Which is why lots of people, like my mom, plan their own funerals and interments. When my dad died, she had her name put next to his on the gravestone so it was all set to go. She picked her hymns. She told us to use the cheapest crematory around.

We didn't have to plan much, except find a caterer for after the service, and she left millions so we weren't really stressed about that either.
Anonymous
I'll be dead and so I don't care if I am given a funeral or my dead body is thrown in the ocean.

I would rather have the party with food and drink with my friends when I am alive.
Anonymous
Hopefully I’ll get a good celebration! I’ve worked in two teaching jobs where I built a large network of community acquaintances. I would hope they’d turn out. I also have a huge and tight knit family but they are all local to each other but 6-8 hrs away. I don’t think they’d all be able to come here quickly so I’d bet my kids would just have a ceremony there too.
Anonymous
Anonymous wrote:OP, are you wanting your death to be a popularity contest? The more people that show up...

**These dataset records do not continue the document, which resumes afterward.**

First-principles data

formula & space group & system & theory & remark & result \\
\hline
reaction MoH2Cp2* → MoHCp2* + H* on Mo(111) & - & - & harmonic transition-state theory on r²SCAN+rVV10//rev-vdW-DF2 & the same calculation in rev-vdW-DF2 missed its lab check on barriers; it probably has a faster way to split & log₁₀ of the forward rate constant k_f (s⁻¹) at 200 °C 12.5; log₁₀ of the forward rate constant k_f (s⁻¹) at 300 °C 12.6; log₁₀ of the forward rate constant k_f (s⁻¹) at 400 °C 12.7; lg(k_rev/s⁻¹) at 300 °C, site-normalised, unit coverages -2.4; log10 of the reaction probability per gas-surface collision at 300 °C 0.0 \\
diamond-cubic germanium & - & substitutional W (W_{Ge}), neutral defect with 2 unpaired electrons, concentration 1 × 10²⁰ cm⁻³ & r²SCAN + T-matrix and Boltzmann transport & this method missed its lab check; leaves out scattering by the defect's spin or reorientation & κ_L (300 K, boundary MFP 20 nm) 6.67 W m-1 K-1; κ_L (300 K, boundary MFP 100 nm) 12.5 W m-1 K-1; κ_L (300 K, boundary MFP 1000 nm) 20.5 W m-1 K-1 \\
amorphous In-Ga-Zn-O (In:Ga:Zn = 5:1:6) & - & Zn atom (bonded to 4 O; 3.77 Å from the defect) at interstitial H (charge -1; as H on metal; nearest metals Zn at 1.7 Å, Zn at 1.8 Å, Zn at 2.7 Å, Zn at 3.1 Å and Zn at 3.2 Å) & r2SCAN meta-GGA & not checked against measurements; a learned potential made the glass; usually not the lowest form at this charge; without the cell's charged background, about 0.2 eV higher per unit of positive charge; with the core hole its sign may differ & ΔE_B(Zn 1s, initial state) with respect to the pristine-film Zn average -0.25 eV; change in the atom's initial-state Zn 1s binding energy on introducing the defect -0.02 eV \\
amorphous In-Ga-Zn-O (In:Ga:Zn = 1:3:2) & - & Ga atom (bonded to 4 O; 3.69 Å from the defect) at an O vacancy holding two H (charge +2; as one H on metal and a hydroxyl; the missing O was bonded to 2 In, 1 Ga and 1 Zn; nearest metals Ga at 1.7 Å, In at 2.2 Å, Zn at 2.6 Å, In at 2.7 Å and Ga at 3.7 Å) & r2SCAN meta-GGA & not checked against measurements; a learned potential made the glass; without the cell's charged background, about 0.2 eV higher per unit of positive charge; with the core hole its sign may differ & ΔE_B(Ga 1s, initial state) with respect to the pristine-film Ga average 0.43 eV; change in the atom's initial-state Ga 1s binding energy on introducing the defect 0.09 eV \\
bare TiN(100) & - & reaction pyrrole → C4H4N* + H* (by C-H scission, with the H going to the surface's N), 1.16 nm² cell & rev-vdW-DF2//r²SCAN+rVV10 & not checked against measurements; its electronic state is in doubt & ΔE, separated reactants → adsorbed products 0.47 eV \\
amorphous In-Ga-Zn-O (In:Ga:Zn = 2:3:1) & - & In atom (neighbours O at 2.09, 2.16 and 2.17 Å; nearest metal Zn at 3.15 Å; 2.15 Å from the defect) with the most spin in its sphere at an O vacancy holding one H (charge 0; as H on metal; the missing O was bonded to 2 Ga and 1 Zn; nearest metals Zn at 2.1 Å, In at 2.1 Å, In at 2.5 Å, Ga at 3.2 Å and Ga at 3.6 Å) & LAK on r²SCAN geometries & not checked against measurements; a learned potential made the glass; the isotropic part lacks core polarization; this form is never the stable one in HSE06 & A_iso(¹¹⁵In) 5862 MHz; weakest principal hyperfine coupling to the indium-115 nucleus 5773 MHz; principal hyperfine parameter A_ii of ¹¹⁵In (second largest in magnitude) 5782 MHz; largest-magnitude eigenvalue of the In-115 hyperfine matrix 6033 MHz \\
amorphous SiO₂ after drying, with 1.4 free OH/nm² and exposed, strained Si centers & - & O atom (in CHO2; bonded to C; accepting an H bond from O) of reacted HCOOH (split into CHO2 (on Si) and H (on O)), 0.69 nm⁻² coverage & HSE06 ΔSCF on r²SCAN+rVV10 geometries & its lab check passed, but had no case like this; one small patch, and a learned potential made the glass; the surface is metastable, as it has a lower form; other products may be lower & O 1s XPS peak position on a binding-energy scale zeroed at the adsorbate-free surface's vacuum level and calibrated with one measured line 538.79 eV; O 1s binding energy shift relative to the substrate peak 0.63 eV \\
[MoO₃Cl₂(H₂O)]²⁻(aq) & - & distorted octahedral, S = 0 & B3LYP-D4/C-PCM with no outer waters & - & O–H bond length for the most positively charged H 0.974 Å; ZPE correction 92.7 kJ/mol; CN(Mo) 6 \\
monoclinic hafnium dioxide & - & substitutional Si impurity at the Hf site neighboring a substitutional N impurity at the O site (Si_{Hf}–N_{O}), charge 0, spin 1/2, on the O site with 4 Hf at a mean 2.20 Å, about C1 symmetry, nucleus: O with 3 Hf at 2.04 to 2.12 Å, 3.16 Å from the atom with the most spin & DD-PBE0 on HSE06 geometries & this charge is never the stable one & isotropic hyperfine interaction with the oxygen-17 nucleus -2.76 MHz; ¹⁷O dipolar hyperfine coupling T (A∥ = a_iso + 2T) -2.34 MHz; electric quadrupole interaction constant eQV_zz/h of O-17 -0.68 MHz; atomic spin population (Voronoi partitioning) 0.015 electrons \\
amorphous InGaZnO4 of low density (5.24 g/cm³) & - & O atom (neighbours Zn at 2.04 Å (which has 4 O), In at 2.08 Å (5 O), In at 2.14 Å (5 O), In at 2.16 Å (6 O)), defect-free, quenched sample 4, 1 eV broadening, energy scale calibrated to ZnO's measured peak & r²SCAN with a full core hole & not checked against measurements; a learned potential made the glass & absolute height of the 1st of 2 peaks in the oxygen K-edge absorption spectrum 1.02 Mb; peak absorption cross section at the oxygen K edge (2nd peak out of 2) 0.87 Mb \\
180° polarization domain wall on the (100) plane of orthorhombic Hf₀.₅Zr₀.₅O₂ (space group No. 29, Pca2_1) & - & with the tetragonal pattern reversed and the polar layers in register, cations ordered in planes that alternate along c, at -1% biaxial strain across the polar axis & r²SCAN+rVV10 & - & average bond length of Hf in the domain interior 2.135 Å; average bond length of Zr in the domain interior 2.150 Å; mean Hf bond length at the domain wall 2.145 Å; mean Zr bond length at the domain wall 2.163 Å; avg. Hf bond length, DW migration TS 2.126 Å; avg. Zr bond length, DW migration TS 2.162 Å \\
monoclinic (P21/c) Hf0.5Zr0.5O2 with Lu on 6.25% of the cation sites and compensating vacancies on 1.56% of the O sites & - & stress-free, one quasi-random Hf15Zr15Lu2O63 cell & r2SCAN meta-GGA & not checked against measurements & energy referenced to the polar Pca21 structure -49.0 meV per formula unit \\
Mg solute at the Σ13 (320)/[001] symmetrical tilt grain boundary of fcc Cu & - & solute replacing Cu at 2.7 Å from the GB plane, coverage of 1 atom per 0.69 nm² & r2SCAN meta-GGA & this method missed its lab check & E_seg vs. substitutional solute in bulk Cu (E_seg < 0: segregation favored) -0.16 eV \\
GeH4 adsorbed on bare NiSi(010), in the setting Pnma, whose b is the shortest axis & - & coverage 0.89 per nm², intact & vdW-DF2 & not checked against measurements; partly dissociated, with a bond stretched by over 18%; the thin slab distorts; the surface is metastable, as it has a lower form; at best metastable, as a reacted form is lower in r2SCAN+rVV10 & E_ads (negative for stable adsorption) 0.07 eV \\
non-crystalline Ga-Zn oxide of metal composition Ga:Zn = 5:1 & - & Ga atom (bonded to 5 O; 3.90 Å from the defect) at an O vacancy (charge 0; the missing O was bonded to 2 Ga and 2 Zn; nearest metals Ga at 1.5 Å, Ga at 1.7 Å, Zn at 2.5 Å, Zn at 2.6 Å and Ga at 3.3 Å) & r2SCAN meta-GGA & such values missed their lab check; a learned potential made the glass; the sign means little, as η is near 1 & C_Q(⁷¹Ga) -10.3 MHz; asymmetry parameter of the nuclear quadrupole interaction 0.96 \\
anatase TiO₂ supercell of 16 formula units with 1 Ti replaced by Al and 1 H added interstitially & - & most stable configuration found, fully relaxed cell, P1 symmetry, ideal anatase axes with a ≤ b & DFT-LDA & the same calculation in PBEsol on the r2SCAN+rVV10 structure missed its lab check & ε_∞ along a 6.61; clamped-ion permittivity along the b axis 6.53; high-frequency relative permittivity parallel to the c axis 5.98 \\
Re–Bi pair (neutral atoms, isolated) & - & for the lowest-energy unrestricted determinant found & scalar-relativistic CCSD(T) & less sure, as one determinant describes the pair poorly; unlike r2SCAN's & net number of unpaired electrons at 0.45 Å 2 \\
one Ta atom on free-standing monolayer 1H-MoS2 with two neighbouring empty S columns & - & - & RPBE on r²SCAN+rVV10 geometries & not checked against measurements; leaving the opening costs more; a lower state that displaces an atom of the sheet isn't counted & trans-sheet penetration energy barrier measured from the deepest adsorption or binding site 1.91 eV \\
gaseous IrF5 & - & name: iridium pentafluoride & PBE0-D3(BJ)//ωB97X-D3(BJ) & not checked against measurements; includes a large, rough spin-orbit shift & IP_vert 12.22 eV; adiabatic ionisation energy 11.93 eV \\
RP Ba₂HfO₄ & - & (001)-oriented single-domain I4/mmm film, misfit strain u_m = 0%, parent RP axes ordered a ≤ b, 0 K, fixed-strain boundary conditions & DFT-LDA & not checked against measurements & Tr(ε_static)/3 33.1; total (electronic + ionic) out-of-plane dielectric constant 18.8; a-axis static dielectric constant 40.3; ε_b(0) 40.3; zero-frequency relative permittivity for E ∥ c 18.8 \\
gas-phase reaction HfCp2Me2 + NH3 → HfCp2Me(NH2) + CH4 & - & - & ωB97M(2)//PBE0-D3(BJ) & not checked against measurements & reaction enthalpy ΔH_r at T = 298 K -108.9 kJ/mol \\
adsorbate-free Ru (0001) facet & - & C atom (in C5O5W; bonded to O and W, and to Ru of the surface) of reacted W(CO)6 (split into C5O5W (on Ru) and CO (on Ru)), 0.99 nm⁻² coverage & r²SCAN on r²SCAN+rVV10 geometries & other products may be lower & ground-state Bader charge of C 0.54 e; net Bader charge of the core-ionized carbon atom, core-hole charge included -0.14 e; adsorbate Bader electron gain in the core-hole state (overstates charge transfer) 1.04 \\
e + GeOCl₂ → O + GeCl₂+ + 2e (dissociative ionization, gas phase) & - & - & CCSD(T)//ωB97X-D3(BJ) & not checked against measurements & E_th (thermochemical, 0 K) 13.59 eV \\
ordered Ga₀.₁₂₅Al₀.₈₇₅N & Cm, no. 8 & interstitial Cr atom (Crᵢ), atomically ordered alloy & DD-RSH-CAM & a lower state may be missing; less sure for a partly filled d or f shell; this method missed its lab check & (+2/+3) charge transition level above the VBM 2.38 eV; (+2/+3) charge transition level below the CBM 3.61 eV; (+1/+2) charge transition level above the VBM 3.82 eV; (+1/+2) charge transition level below the CBM 2.17 eV; (0/+1) charge transition level above the VBM 4.49 eV; (0/+1) charge transition level below the CBM 1.50 eV \\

UGH. So gross. Everyone will remember you as that person who had to make your goodbye into a PR stunt. Just no.
Anonymous
Even I won’t be there
Anonymous
I have few friends and very few relatives that I enjoy being around. I have my wife and two kids, and am not even from the area. I certainly don’t want a funeral, as they are wasteful. I’d prefer to not even be remembered because I haven’t done anything remarkable in life worth noting.
Anonymous
My goal will be for people to not even know I died until months later.